Archive for Thursday, July 8, 2010

Stakeholders optimistic apartments will be built

July 8, 2010

Several years have gone by and still not a spade of dirt has been turned on the Raintree Apartment complex in Edwardsville.

The 510-unit, $50 million apartment complex at 1300 S. 94th St., is still on hold, but not dead, according to city officials and the project’s developer.

“Unfortunately, it’s not really a good report,” said Larry Waldrop, one of the managing members of Raintree 1, LLC, the company developing the project. “We all know the financial market in the whole country is still tight, and we don’t know when it’s going to turn around.”

Waldrop said banks are nervous right now about taking too many financial risks, which is making financing of the project almost impossible.

“The financial market is frozen,” he said. “There is going to be no economic turnaround until the financial markets start loaning money again.”

Waldrop said, however, the project was still on the minds of him and fellow managing member of Raintree 1 Ron Volkman. Waldrop said the partners still owned the land and still planned to move forward.

“We’re just sick about it because we know all the jobs going to be created around the (Kansas) Speedway,” Waldrop said referring to the need of multifamily housing for potential workers moving to the Wyandotte County area. “We just absolutely know there will be a need for quality, multi-family units like the ones we would provide. The demand will be strong. I wish there was more positive information, but it’s a sign of the times.”

Edwardsville City Administrator Michael Webb said the last contact he had with Raintree 1, LLC was in the last 30 days, leading him to believe there is in fact positive hope for the project.

He said, as of now, the city is not out any money from the project besides staff time. While several items had been done early on to prepare for construction of the buildings, Webb said all those costs had been paid in full by the developer.

According to Chieftain archives, in 2008, the city awarded a $151,020 contract to Miles Excavating of Basehor to do the grading for a detention basin near the apartment site.

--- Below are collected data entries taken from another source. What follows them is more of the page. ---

Relaxed structures: P21/m NbSe3(10-1) on Pm-3m HoHg(110)

1 cell of NbSe3(10-1) on 3 of HoHg(110), with [010] along [001]; the film is strained by +4.7% and −1.2% in the plane and −1.1% along its normal. The learned potential PET-MAD placed the film on the substrate, for up to three pairs of terminations. DFT then relaxed up to 6 Å on each side of the interface, with the rest of the substrate held and the rest of the film rigid, and the same atoms of each slab alone.

The interface (15 Hg, 15 Ho, 12 Nb and 36 Se atoms), relaxed in r2SCAN+rVV10:
78
Lattice="3.66 0 0 0 15.5281 0 0 0 43.2" pbc="T T F"
Hg 1.825 2.58 6.792
Ho 3.658 5.166 6.808
Hg 1.825 7.756 6.792
Ho 3.658 10.342 6.808
Hg 1.825 12.932 6.792
Ho 3.658 15.518 6.808
Ho 0.003 2.581 9.445
Hg 1.828 5.172 9.418
Ho 0.003 7.757 9.445
Hg 1.828 10.348 9.418
Ho 0.003 12.933 9.445
Hg 1.828 15.524 9.418
Ho 0 0 12.077
Hg 1.83 2.588 12.077
Ho 0 5.176 12.077
Hg 1.83 7.764 12.077
Ho 0 10.352 12.077
Hg 1.83 12.94 12.077
Ho 0.004 2.659 14.534
Hg 1.832 10.198 14.62
Hg 1.832 15.479 14.625
Ho 0.003 7.543 14.714
Ho 0.003 12.993 14.708
Hg 1.833 5.094 15.268
Hg 1.836 1.974 16.706
Hg 1.833 12.099 16.853
Hg 1.833 7.625 17.057
Ho 0.009 4.255 18.13
Ho 0.006 10.04 18.308
Ho 1.839 14.479 18.556
Se 0.009 1.168 18.699
Se 1.839 5.978 19.431
Se 1.838 11.746 19.918
Se 1.839 3.264 20.18
Se 1.837 8.8 20.19
Se 0.009 14.459 20.685
Nb 1.839 0.781 21.112
Nb 0.009 4.876 21.356
Nb 0.008 10.19 21.574
Se 0.009 2.161 22.486
Se 0.009 7.452 22.486
Se 0.008 12.449 22.87
Se 1.839 4.911 23.239
Se 1.838 9.93 23.525
Se 1.838 15.182 23.577
Nb 1.84 7.325 24.471
Nb 1.838 12.471 24.769
Nb 0.008 0.974 24.986
Se 1.838 2.88 25.38
Se 0.011 5.971 25.862
Se 0.011 13.996 26.046
Se 0.007 8.396 26.135
Se 0.007 11.132 26.157
Se 1.84 1.109 26.945
Se 0.007 3.986 28.54
Se 1.841 9.474 29.316
Se 1.839 12.224 29.344
Se 1.838 6.616 29.426
Se 1.839 14.642 29.612
Se 0.01 2.208 30.098
Nb 1.838 4.119 30.5
Nb 0.009 8.143 30.705
Nb 0.008 13.294 31.009
Se 0.009 5.47 31.869
Se 0.01 10.727 31.906
Se 0.008 0.21 32.204
Se 1.837 8.19 32.643
Se 1.837 13.206 32.935
Se 1.84 2.954 32.983
Nb 1.84 10.636 33.853
Nb 1.838 0.256 34.142
Nb 0.008 4.298 34.356
Se 1.838 6.215 34.789
Se 0.009 9.27 35.227
Se 0.011 1.777 35.391
Se 0.01 11.739 35.482
Se 0.004 14.439 35.512
Se 1.84 4.397 36.309

The strained slab of P21/m NbSe3(10-1) alone (12 Nb and 36 Se atoms), relaxed in r2SCAN+rVV10:
48
Lattice="3.66 0 0 0 15.5281 0 0 0 30.24" pbc="T T F"
Se 0.015 0.553 6.51
Se 1.846 6.035 7.318
Se 1.846 8.73 7.331
Se 1.845 3.162 7.432
Se 1.845 11.22 7.605
Se 0.015 14.251 8.033
Nb 1.845 0.64 8.468
Nb 0.015 4.692 8.702
Nb 0.016 9.842 8.96
Se 0.015 1.99 9.872
Se 0.016 7.28 9.894
Se 0.015 12.285 10.188
Se 1.846 4.743 10.65
Se 1.845 9.747 10.935
Se 1.845 15.005 10.968
Nb 1.847 7.185 11.85
Nb 1.845 12.332 12.148
Nb 0.014 0.834 12.365
Se 1.845 2.74 12.759
Se 0.018 5.831 13.241
Se 0.018 13.856 13.425
Se 0.014 8.256 13.514
Se 0.014 10.992 13.536
Se 1.847 0.97 14.324
Se 0.014 3.846 15.919
Se 1.848 9.334 16.694
Se 1.846 12.084 16.723
Se 1.845 6.477 16.805
Se 1.846 14.503 16.991
Se 0.017 2.068 17.476
Nb 1.845 3.979 17.878
Nb 0.015 8.004 18.083
Nb 0.015 13.154 18.387
Se 0.016 5.331 19.248
Se 0.017 10.587 19.284
Se 0.015 0.07 19.583
Se 1.844 8.05 20.021
Se 1.844 13.066 20.314
Se 1.847 2.814 20.362
Nb 1.847 10.496 21.232
Nb 1.845 0.116 21.52
Nb 0.015 4.159 21.735
Se 1.845 6.076 22.168
Se 0.015 9.131 22.606
Se 0.017 1.638 22.77
Se 0.016 11.599 22.861
Se 0.011 14.299 22.89
Se 1.846 4.257 23.687

Relaxed surfaces of Ba2Ni5Ge4 (C2/m)

Miller indices refer to the conventional cell with roughly a = 12.5 Å, b = 4.0 Å, c = 9.6 Å, beta = 118.4°. A slab's termination, or an adsorbate's site, needn't be the most stable one. Unless it was free, the lattice is the bulk crystal's, which may come from another functional.

A (001) slab (4 Ba, 8 Ge and 10 Ni atoms), relaxed in r2SCAN:
22
Lattice="4.0185 0 0 -2.0092 6.2304 0 0 0 30.2013" pbc="T T F"
Ba 0 2.458 8.029
Ge 2.009 5.202 8.364
Ni 0 5.829 9.248
Ni 2.009 3.835 10.294
Ge 2.009 1.557 10.481
Ni 0 0.006 10.874
Ge 0 4.692 11.308
Ni 0 2.388 11.54
Ni 2.009 0.453 12.52
Ge 0 0.988 13.446
Ba 2.009 3.836 13.886
Ba 2.009 0.756 16.315
Ge 0 3.604 16.755
Ni 2.009 4.139 17.681
Ni 0 2.204 18.661
Ge 2.009 6.131 18.893
Ni 0 4.587 19.327
Ge 2.009 3.035 19.72
Ni 2.009 0.758 19.907
Ni 2.009 4.994 20.953
Ge 0 5.621 21.837
Ba 0 2.135 22.172

Relaxed surfaces of MoSnO4F2 (P-1)

Miller indices refer to the conventional cell with roughly a = 5.5 Å, b = 5.5 Å, c = 7.2 Å, alpha = 101.3°, beta = 101.3°, gamma = 88.1°. A slab's termination, or an adsorbate's site, needn't be the most stable one. Unless it was free, the lattice is the bulk crystal's, which may come from another functional.

A (001) slab (8 F, 4 Mo, 16 O and 4 Sn atoms), relaxed in r2SCAN+rVV10:
32
Lattice="5.5071 0 0 -0.2698 5.5163 0 0 0 27.5913" pbc="T T F"
F 0.511 3.516 7.321
O 3.525 0.37 7.46
Mo 3.348 0.671 9.082
O 2.06 1.879 9.128
Sn 0.576 3.297 9.196
F 4.618 4.669 9.426
O 4.776 1.788 9.587
O 1.991 4.691 9.733
O 0.588 3.17 11.298
O 3.551 0.572 11.443
F 3.447 3.197 11.645
O 0.774 0.464 11.789
Sn 1.995 4.574 11.849
Mo 5 1.659 11.918
O 4.869 1.928 13.559
F 1.998 4.36 13.744
F 4.728 4.671 13.847
O 2.127 1.587 14.033
Mo 1.996 1.856 15.673
Sn 4.731 4.457 15.742
O 0.715 3.051 15.803
F 3.549 0.317 15.946
O 3.445 2.943 16.149
O 0.901 0.345 16.293
O 4.735 4.339 17.859
O 2.22 1.727 18.004
F 2.109 4.361 18.165
Sn 0.913 0.218 18.396
O 4.936 1.636 18.463
Mo 3.648 2.843 18.509
O 3.471 3.144 20.131
F 0.708 5.515 20.27

A (001) slab (12 F, 6 Mo, 24 O and 6 Sn atoms), relaxed in r2SCAN+rVV10 with the first 20 atoms held:
48
Lattice="5.5071 0 0 -0.2698 5.5163 0 0 0 34.1361" pbc="T T F"
O 4.866 1.915 13.567
F 1.997 4.373 13.757
F 4.729 4.658 13.835
O 2.13 1.599 14.025
Mo 1.992 1.855 15.668
Sn 4.735 4.466 15.734
O 0.696 3.035 15.802
F 3.57 0.345 15.93
O 3.426 2.972 16.155
O 0.929 0.326 16.281
O 4.728 4.36 17.855
O 2.231 1.714 17.981
F 2.086 4.341 18.206
O 4.96 1.651 18.334
Sn 0.922 0.22 18.402
Mo 3.664 2.831 18.468
O 3.526 3.087 20.111
F 0.927 0.028 20.301
F 3.66 0.313 20.38
O 0.79 2.771 20.569
F 0.514 3.514 7.329
O 3.524 0.371 7.468
Mo 3.346 0.669 9.091
O 2.053 1.872 9.137
Sn 0.575 3.296 9.204
F 4.622 4.674 9.431
O 4.769 1.793 9.596
O 1.995 4.686 9.74
O 0.585 3.17 11.308
O 3.553 0.566 11.448
F 3.443 3.193 11.656
O 0.776 0.466 11.791
Mo 4.999 1.656 11.924
Sn 1.994 4.571 11.859
Mo 0.658 3.03 22.212
Sn 3.663 0.115 22.277
O 4.88 4.22 22.345
F 2.213 1.493 22.48
O 2.104 4.12 22.688
O 5.071 1.516 22.829
O 3.662 0 24.396
O 0.887 2.893 24.54
F 1.034 0.012 24.705
Sn 5.081 1.39 24.933
O 3.604 2.814 24.999
Mo 2.311 4.017 25.046
O 2.132 4.315 26.668
F 5.142 1.172 26.808

Relaxed structures: B6P

Hydrostatic pressure was applied to B6P. The atoms and the lattice relaxed at each pressure.

B6P (R-3m), relaxed in WC (SIESTA):
{"group": "R-3m", "cell": {"a": 6.022, "c": 11.925}, "sites": [["B", "18h", 0.0208, 0.5104, 0.6952], ["B", "18h", 0.1044, 0.2089, 0.882], ["P", "6c", 0, 0, 0.4057]]}

B6P (R-3m), at 1.5 GPa, relaxed in LDA (Quantum ESPRESSO):
{"group": "R-3m", "cell": {"a": 5.92, "c": 11.676}, "sites": [["B", "18h", 0.0225, 0.5113, 0.695], ["B", "18h", 0.1042, 0.2084, 0.8824], ["P", "6c", 0, 0, 0.4049]]}

B6P (R-3m), at 1.5 GPa, relaxed in WC (SIESTA):
{"group": "R-3m", "cell": {"a": 6.008, "c": 11.891}, "sites": [["B", "18h", 0.0207, 0.5103, 0.6952], ["B", "18h", 0.1044, 0.2088, 0.8819], ["P", "6c", 0, 0, 0.4057]]}

B6P (R-3m), at 3 GPa, relaxed in LDA (Quantum ESPRESSO):
{"group": "R-3m", "cell": {"a": 5.908, "c": 11.644}, "sites": [["B", "18h", 0.0224, 0.5112, 0.695], ["B", "18h", 0.1042, 0.2083, 0.8823], ["P", "6c", 0, 0, 0.4049]]}

B6P (R-3m), at 3 GPa, relaxed in WC (SIESTA):
{"group": "R-3m", "cell": {"a": 5.995, "c": 11.857}, "sites": [["B", "18h", 0.0206, 0.5103, 0.6952], ["B", "18h", 0.1043, 0.2087, 0.8818], ["P", "6c", 0, 0, 0.4056]]}

B6P (R-3m), at 4.5 GPa, relaxed in PBE (VASP):
{"group": "R-3m", "cell": {"a": 5.953, "c": 11.753}, "sites": [["B", "18h", 0.0222, 0.5111, 0.6951], ["B", "18h", 0.1044, 0.2088, 0.8823], ["P", "6c", 0, 0, 0.4051]]}

B6P (R-3m), at 4.5 GPa, relaxed in LDA (Quantum ESPRESSO):
{"group": "R-3m", "cell": {"a": 5.896, "c": 11.614}, "sites": [["B", "18h", 0.0223, 0.5112, 0.695], ["B", "18h", 0.1041, 0.2082, 0.8822], ["P", "6c", 0, 0, 0.4049]]}

B6P (R-3m), at 4.5 GPa, relaxed in WC (SIESTA):
{"group": "R-3m", "cell": {"a": 5.982, "c": 11.825}, "sites": [["B", "18h", 0.0205, 0.5102, 0.6951], ["B", "18h", 0.1043, 0.2086, 0.8817], ["P", "6c", 0, 0, 0.4056]]}

Relaxed surfaces of FeNbTe3 (P21/m)

Miller indices refer to the conventional cell with roughly a = 8.1 Å, b = 3.6 Å, c = 10.5 Å, beta = 112.0°. A slab's termination, or an adsorbate's site, needn't be the most stable one. Unless it was free, the lattice is the bulk crystal's, which may come from another functional.

A (100) slab (4 Fe, 4 Nb and 12 Te atoms), relaxed in r2SCAN+rVV10:
20
Lattice="3.6886 0 0 0 10.4753 0 0 0 26.2039" pbc="T T F"
Te 2.766 2.554 7.366
Te 2.766 6.383 8.033
Te 0.922 9.822 8.134
Nb 0.922 1.959 9.363
Fe 2.766 4.12 9.374
Fe 0.922 6.365 9.872
Nb 2.766 8.527 9.9
Te 2.766 0.671 11.137
Te 0.922 4.103 11.215
Te 0.922 7.929 11.882
Te 2.766 5.696 14.323
Te 2.766 9.521 14.989
Te 0.922 2.479 15.066
Nb 0.922 5.098 16.304
Fe 2.766 7.26 16.333
Nb 2.766 1.191 16.841
Fe 0.922 9.505 16.829
Te 2.766 3.803 18.07
Te 0.922 7.242 18.171
Te 0.922 0.596 18.837

Relaxed structures: DyIr3B2

Superlattices of DyIr3B2 and LuIr3B2 were built with (0001) interfaces. Each has n planes of Dy and then n of Lu, and n was varied. Indices refer to the conventional cell of the ordered crystal (P6/mmm). Each stands free: its atoms and lattice relaxed, so the two kinds of layer share one in-plane lattice. The two pure crystals are given unstrained, in the same structure.

DyIr3B2 (P6/mmm), spin-polarized, relaxed in PBEsol (VASP):
{"group": "P6/mmm", "cell": {"a": 5.442, "c": 3.087}, "sites": [["B", "2d", "1/3", "2/3", 0.5], ["Dy", "1b", 0, 0, 0.5], ["Ir", "3f", 0, 0.5, 0]]}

In addition to the excavation, the city also had a $12,082 contract to Cook, Flatt and Strobel Engineers for construction and inspection services associated with the detention basin and a $119,742 contract, also with Cook, Flatt and Strobel, for engineering services for a new Frontage Road between Swartz Road and Kansas Avenue.

Webb said the fact that nothing has come of the project as of yet has taught the city a valuable lesson when it comes to development agreements.

“One thing we learned out of this process is that there needs to be some sort of termination date on these types of agreements,” Webb said.

Webb said, however, that he didn’t think the fundamental agreement was a bad agreement. He said the Raintree Apartment complex was a unique situation in which a developer was offering beyond what the city could ever expect from most developers.

Also found in the Chieftain archives, as part of its agreement with the city, Raintree 1, LLC agreed to build several infrastructure improvements in the area, worth about $5 million.

In addition to the detention basin, which will be constructed on a tributary of Bett’s Creek and will collect runoff from the apartments in addition to that from upstream, the improvements include:

• Sanitary sewers to serve the apartment complex and to connect with the existing Edwardsville sewer network

• Improvements to 94th Street from Kansas Avenue to Swartz Road

• Improvements to 94th Street from Kansas Highway 32 to Metropolitan

These improvements, Webb said, would offset the fact that the city agreed to a 10-year 100 percent property tax abatement for the project. That abatement will not begin, however, until the project is complete.